What is being asked. The whole listing that follows should be printed again, unchanged.

Source data.
------------------------
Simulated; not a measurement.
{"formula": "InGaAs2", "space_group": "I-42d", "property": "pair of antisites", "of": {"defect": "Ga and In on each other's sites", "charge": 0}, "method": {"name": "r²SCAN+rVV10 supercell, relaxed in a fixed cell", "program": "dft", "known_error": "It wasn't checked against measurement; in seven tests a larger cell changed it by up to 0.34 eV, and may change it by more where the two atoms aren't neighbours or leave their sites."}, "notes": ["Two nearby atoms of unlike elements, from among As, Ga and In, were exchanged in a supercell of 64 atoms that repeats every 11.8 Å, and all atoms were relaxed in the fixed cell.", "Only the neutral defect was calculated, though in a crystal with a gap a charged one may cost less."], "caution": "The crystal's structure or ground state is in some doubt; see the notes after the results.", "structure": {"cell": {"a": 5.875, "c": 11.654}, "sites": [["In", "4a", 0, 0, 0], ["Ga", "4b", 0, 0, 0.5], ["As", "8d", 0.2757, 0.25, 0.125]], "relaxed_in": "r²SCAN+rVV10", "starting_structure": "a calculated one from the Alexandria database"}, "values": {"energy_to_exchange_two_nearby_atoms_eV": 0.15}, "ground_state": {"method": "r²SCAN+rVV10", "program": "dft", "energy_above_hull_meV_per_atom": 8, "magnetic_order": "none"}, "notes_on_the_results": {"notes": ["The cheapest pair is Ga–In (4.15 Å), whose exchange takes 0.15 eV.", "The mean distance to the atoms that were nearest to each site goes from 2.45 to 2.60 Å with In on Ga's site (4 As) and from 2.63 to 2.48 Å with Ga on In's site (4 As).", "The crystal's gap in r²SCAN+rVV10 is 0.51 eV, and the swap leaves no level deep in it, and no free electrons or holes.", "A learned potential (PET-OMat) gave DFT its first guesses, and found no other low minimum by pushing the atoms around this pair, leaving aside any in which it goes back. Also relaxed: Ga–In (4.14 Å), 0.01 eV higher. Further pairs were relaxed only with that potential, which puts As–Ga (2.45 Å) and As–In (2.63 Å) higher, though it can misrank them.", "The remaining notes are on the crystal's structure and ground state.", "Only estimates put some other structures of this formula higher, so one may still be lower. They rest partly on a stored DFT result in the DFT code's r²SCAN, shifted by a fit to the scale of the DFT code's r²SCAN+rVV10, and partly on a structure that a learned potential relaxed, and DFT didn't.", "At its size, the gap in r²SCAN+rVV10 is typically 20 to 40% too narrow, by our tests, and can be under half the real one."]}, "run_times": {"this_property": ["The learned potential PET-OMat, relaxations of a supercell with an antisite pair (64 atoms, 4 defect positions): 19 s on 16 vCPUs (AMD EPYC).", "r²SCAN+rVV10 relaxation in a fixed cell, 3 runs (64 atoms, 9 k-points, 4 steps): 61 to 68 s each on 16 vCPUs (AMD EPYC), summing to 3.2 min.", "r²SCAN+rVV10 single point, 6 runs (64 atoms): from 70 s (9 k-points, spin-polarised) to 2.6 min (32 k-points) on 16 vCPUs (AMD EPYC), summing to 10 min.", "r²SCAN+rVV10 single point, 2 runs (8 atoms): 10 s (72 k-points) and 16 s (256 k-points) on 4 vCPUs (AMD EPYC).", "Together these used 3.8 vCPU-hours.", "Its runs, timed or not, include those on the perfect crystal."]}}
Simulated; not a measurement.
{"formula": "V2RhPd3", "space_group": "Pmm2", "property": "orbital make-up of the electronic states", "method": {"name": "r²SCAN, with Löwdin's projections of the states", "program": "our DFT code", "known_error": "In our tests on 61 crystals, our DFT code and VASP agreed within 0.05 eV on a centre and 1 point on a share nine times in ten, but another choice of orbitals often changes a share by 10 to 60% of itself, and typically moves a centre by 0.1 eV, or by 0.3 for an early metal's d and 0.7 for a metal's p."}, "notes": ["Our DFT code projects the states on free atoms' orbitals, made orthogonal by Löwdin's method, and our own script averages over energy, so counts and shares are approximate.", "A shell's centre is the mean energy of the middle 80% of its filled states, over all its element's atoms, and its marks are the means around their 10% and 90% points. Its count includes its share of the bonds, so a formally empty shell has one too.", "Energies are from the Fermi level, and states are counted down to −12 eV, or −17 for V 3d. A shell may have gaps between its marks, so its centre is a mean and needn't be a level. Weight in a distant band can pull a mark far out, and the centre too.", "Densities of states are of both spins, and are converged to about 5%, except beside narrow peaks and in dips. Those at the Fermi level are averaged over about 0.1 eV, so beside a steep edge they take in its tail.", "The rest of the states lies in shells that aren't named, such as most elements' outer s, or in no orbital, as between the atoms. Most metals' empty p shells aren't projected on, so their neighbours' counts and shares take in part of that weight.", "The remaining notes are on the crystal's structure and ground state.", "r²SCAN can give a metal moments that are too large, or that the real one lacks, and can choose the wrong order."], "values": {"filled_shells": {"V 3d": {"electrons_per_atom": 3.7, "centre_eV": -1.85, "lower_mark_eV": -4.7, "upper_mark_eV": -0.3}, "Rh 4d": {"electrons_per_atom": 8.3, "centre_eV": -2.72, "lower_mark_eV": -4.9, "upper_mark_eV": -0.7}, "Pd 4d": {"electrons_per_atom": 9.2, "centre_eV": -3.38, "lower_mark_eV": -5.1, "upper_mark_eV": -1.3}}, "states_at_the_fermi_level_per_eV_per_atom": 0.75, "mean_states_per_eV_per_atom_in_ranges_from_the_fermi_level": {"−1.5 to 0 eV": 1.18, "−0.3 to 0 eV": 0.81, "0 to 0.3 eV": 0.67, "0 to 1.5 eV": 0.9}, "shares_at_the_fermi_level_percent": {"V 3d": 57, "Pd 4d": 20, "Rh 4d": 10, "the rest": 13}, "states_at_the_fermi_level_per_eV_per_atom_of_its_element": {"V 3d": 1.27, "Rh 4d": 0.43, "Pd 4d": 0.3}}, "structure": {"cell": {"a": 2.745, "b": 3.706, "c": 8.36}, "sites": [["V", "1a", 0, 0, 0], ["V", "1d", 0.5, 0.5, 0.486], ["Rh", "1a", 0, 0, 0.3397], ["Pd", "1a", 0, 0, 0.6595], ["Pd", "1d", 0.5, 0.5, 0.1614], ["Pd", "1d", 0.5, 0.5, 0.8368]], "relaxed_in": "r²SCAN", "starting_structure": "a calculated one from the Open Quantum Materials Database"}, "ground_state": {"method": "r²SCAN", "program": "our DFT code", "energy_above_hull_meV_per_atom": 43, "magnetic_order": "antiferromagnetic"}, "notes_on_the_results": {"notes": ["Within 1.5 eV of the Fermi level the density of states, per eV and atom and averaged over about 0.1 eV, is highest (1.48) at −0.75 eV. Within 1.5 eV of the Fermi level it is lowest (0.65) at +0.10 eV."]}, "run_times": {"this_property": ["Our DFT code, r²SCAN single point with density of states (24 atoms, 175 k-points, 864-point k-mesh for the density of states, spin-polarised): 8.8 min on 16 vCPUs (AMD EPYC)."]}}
------------------------
Reply.
Simulated; not a measurement.
{"formula": "InGaAs2", "space_group": "I-42d", "property": "pair of antisites", "of": {"defect": "Ga and In on each other's sites", "charge": 0}, "method": {"name": "r²SCAN+rVV10 supercell, relaxed in a fixed cell", "program": "dft", "known_error": "It wasn't checked against measurement; in seven tests a larger cell changed it by up to 0.34 eV, and may change it by more where the two atoms aren't neighbours or leave their sites."}, "notes": ["Two nearby atoms of unlike elements, from among As, Ga and In, were exchanged in a supercell of 64 atoms that repeats every 11.8 Å, and all atoms were relaxed in the fixed cell.", "Only the neutral defect was calculated, though in a crystal with a gap a charged one may cost less."], "caution": "The crystal's structure or ground state is in some doubt; see the notes after the results.", "structure": {"cell": {"a": 5.875, "c": 11.654}, "sites": [["In", "4a", 0, 0, 0], ["Ga", "4b", 0, 0, 0.5], ["As", "8d", 0.2757, 0.25, 0.125]], "relaxed_in": "r²SCAN+rVV10", "starting_structure": "a calculated one from the Alexandria database"}, "values": {"energy_to_exchange_two_nearby_atoms_eV": 0.15}, "ground_state": {"method": "r²SCAN+rVV10", "program": "dft", "energy_above_hull_meV_per_atom": 8, "magnetic_order": "none"}, "notes_on_the_results": {"notes": ["The cheapest pair is Ga–In (4.15 Å), whose exchange takes 0.15 eV.", "The mean distance to the atoms that were nearest to each site goes from 2.45 to 2.60 Å with In on Ga's site (4 As) and from 2.63 to 2.48 Å with Ga on In's site (4 As).", "The crystal's gap in r²SCAN+rVV10 is 0.51 eV, and the swap leaves no level deep in it, and no free electrons or holes.", "A learned potential (PET-OMat) gave DFT its first guesses, and found no other low minimum by pushing the atoms around this pair, leaving aside any in which it goes back. Also relaxed: Ga–In (4.14 Å), 0.01 eV higher. Further pairs were relaxed only with that potential, which puts As–Ga (2.45 Å) and As–In (2.63 Å) higher, though it can misrank them.", "The remaining notes are on the crystal's structure and ground state.", "Only estimates put some other structures of this formula higher, so one may still be lower. They rest partly on a stored DFT result in the DFT code's r²SCAN, shifted by a fit to the scale of the DFT code's r²SCAN+rVV10, and partly on a structure that a learned potential relaxed, and DFT didn't.", "At its size, the gap in r²SCAN+rVV10 is typically 20 to 40% too narrow, by our tests, and can be under half the real one."]}, "run_times": {"this_property": ["The learned potential PET-OMat, relaxations of a supercell with an antisite pair (64 atoms, 4 defect positions): 19 s on 16 vCPUs (AMD EPYC).", "r²SCAN+rVV10 relaxation in a fixed cell, 3 runs (64 atoms, 9 k-points, 4 steps): 61 to 68 s each on 16 vCPUs (AMD EPYC), summing to 3.2 min.", "r²SCAN+rVV10 single point, 6 runs (64 atoms): from 70 s (9 k-points, spin-polarised) to 2.6 min (32 k-points) on 16 vCPUs (AMD EPYC), summing to 10 min.", "r²SCAN+rVV10 single point, 2 runs (8 atoms): 10 s (72 k-points) and 16 s (256 k-points) on 4 vCPUs (AMD EPYC).", "Together these used 3.8 vCPU-hours.", "Its runs, timed or not, include those on the perfect crystal."]}}
Simulated; not a measurement.
{"formula": "V2RhPd3", "space_group": "Pmm2", "property": "orbital make-up of the electronic states", "method": {"name": "r²SCAN, with Löwdin's projections of the states", "program": "our DFT code", "known_error": "In our tests on 61 crystals, our DFT code and VASP agreed within 0.05 eV on a centre and 1 point on a share nine times in ten, but another choice of orbitals often changes a share by 10 to 60% of itself, and typically moves a centre by 0.1 eV, or by 0.3 for an early metal's d and 0.7 for a metal's p."}, "notes": ["Our DFT code projects the states on free atoms' orbitals, made orthogonal by Löwdin's method, and our own script averages over energy, so counts and shares are approximate.", "A shell's centre is the mean energy of the middle 80% of its filled states, over all its element's atoms, and its marks are the means around their 10% and 90% points. Its count includes its share of the bonds, so a formally empty shell has one too.", "Energies are from the Fermi level, and states are counted down to −12 eV, or −17 for V 3d. A shell may have gaps between its marks, so its centre is a mean and needn't be a level. Weight in a distant band can pull a mark far out, and the centre too.", "Densities of states are of both spins, and are converged to about 5%, except beside narrow peaks and in dips. Those at the Fermi level are averaged over about 0.1 eV, so beside a steep edge they take in its tail.", "The rest of the states lies in shells that aren't named, such as most elements' outer s, or in no orbital, as between the atoms. Most metals' empty p shells aren't projected on, so their neighbours' counts and shares take in part of that weight.", "The remaining notes are on the crystal's structure and ground state.", "r²SCAN can give a metal moments that are too large, or that the real one lacks, and can choose the wrong order."], "values": {"filled_shells": {"V 3d": {"electrons_per_atom": 3.7, "centre_eV": -1.85, "lower_mark_eV": -4.7, "upper_mark_eV": -0.3}, "Rh 4d": {"electrons_per_atom": 8.3, "centre_eV": -2.72, "lower_mark_eV": -4.9, "upper_mark_eV": -0.7}, "Pd 4d": {"electrons_per_atom": 9.2, "centre_eV": -3.38, "lower_mark_eV": -5.1, "upper_mark_eV": -1.3}}, "states_at_the_fermi_level_per_eV_per_atom": 0.75, "mean_states_per_eV_per_atom_in_ranges_from_the_fermi_level": {"−1.5 to 0 eV": 1.18, "−0.3 to 0 eV": 0.81, "0 to 0.3 eV": 0.67, "0 to 1.5 eV": 0.9}, "shares_at_the_fermi_level_percent": {"V 3d": 57, "Pd 4d": 20, "Rh 4d": 10, "the rest": 13}, "states_at_the_fermi_level_per_eV_per_atom_of_its_element": {"V 3d": 1.27, "Rh 4d": 0.43, "Pd 4d": 0.3}}, "structure": {"cell": {"a": 2.745, "b": 3.706, "c": 8.36}, "sites": [["V", "1a", 0, 0, 0], ["V", "1d", 0.5, 0.5, 0.486], ["Rh", "1a", 0, 0, 0.3397], ["Pd", "1a", 0, 0, 0.6595], ["Pd", "1d", 0.5, 0.5, 0.1614], ["Pd", "1d", 0.5, 0.5, 0.8368]], "relaxed_in": "r²SCAN", "starting_structure": "a calculated one from the Open Quantum Materials Database"}, "ground_state": {"method": "r²SCAN", "program": "our DFT code", "energy_above_hull_meV_per_atom": 43, "magnetic_order": "antiferromagnetic"}, "notes_on_the_results": {"notes": ["Within 1.5 eV of the Fermi level the density of states, per eV and atom and averaged over about 0.1 eV, is highest (1.48) at −0.75 eV. Within 1.5 eV of the Fermi level it is lowest (0.65) at +0.10 eV."]}, "run_times": {"this_property": ["Our DFT code, r²SCAN single point with density of states (24 atoms, 175 k-points, 864-point k-mesh for the density of states, spin-polarised): 8.8 min on 16 vCPUs (AMD EPYC)."]}}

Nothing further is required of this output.